The work presented here is a continuation of a previous study, published in this journal, on the biogas-fuelling of a small spark ignition (SI) engine-alternator set [1]. The study was aimed specifically at rural African situations in which complex machinery, modifications and operating methods are to be avoided. These constraints continue to hold for the present study.

The composition of biogas usually lies within the following ranges: 50 to 70% methane (CH₄), 25 to 45% carbon dioxide (CO₂), 1 to 5% hydrogen (H₂), 0,3 to 3% nitrogen (N₂) and various minor impurities, notably hydrogen sulphide (H₂S); (all gas compositions in volume percent, throughout this paper).

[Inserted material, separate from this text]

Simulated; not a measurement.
{"material": "ReSi on ZnO(10-10)", "family": "contacts to zinc oxide and gallium oxide", "design": {"semiconductor": "ZnO", "face": "(10-10)", "contact": "ReSi"}, "name": "ReSi on ZnO(10-10)", "semiconductor": "ZnO", "semiconductor_face": "(10-10)", "contact": "ReSi", "contact_structure": "relaxed from COD 4124670", "contact_space_group": "P2_13", "spin": "none, so any magnetic order is left out", "terminating_element": null, "segregated_element": null, "method": "Periodic cells of alternating semiconductor and contact, each with two interfaces and its own orientation of the contact, which takes the strain. The learned potential PET-MAD chose each cell's endings and arrangement. Our DFT code then relaxed all but the semiconductor's middle in r²SCAN (PAW, 480 eV). A barrier joins r²SCAN's Fermi level to the bulk's HSE06 band edges through the electrostatic potential in that middle, with spin–orbit coupling in the valence edge. It and the interface energy are means of the cell's two interfaces. The interface energy is against the bulk semiconductor and the strained contact, whose strain energy is the learned potential's, at the chemical potentials given, which are in the middle of any range that is left free, and against the pure element for any added atoms. That with no reservoir has each cell at the potentials that favour it least, of those that the two crystals allow. A relaxation has settled once its forces are under 0.12 eV/Å and the next step promises under 0.03 eV, or once they are under 0.35 eV/Å and two steps have gained under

The 'raw' gas may be 'scrubbed' to free it of CO₂, but this is generally too expensive for developing technology applications. The present work thus concentrates on raw biogas fuel.

Previous work

The previous study [1] employed a small side-valve engine of fixed ignition timing, coupled to an alternator. The engine was fitted with a standard venturi gas-fuel adaptor upstream of the liquid carburettor, but was otherwise unmodified. (The hardening of valves and valve seals, recommended in some quarters [2], was omitted with no resultant damage in the short term.) Biogases were simulated by mixtures of pure CH₄ and CO₂; the H₂ component, though considered to be of possible importance in view of its high burning velocity, was excluded. (A later study [3] showed this omission to have been of no serious consequence: maximum power output increased by less than 1 % for each 1 % H₂ content of the gas.) The mixture strength for each fuel was adjusted, as would be expected of the rural operator, by feel and ear. The resulting power outputs thus did not necessarily reflect the maximum capabilities of the unit, but rather those that could be reasonably expected in practice.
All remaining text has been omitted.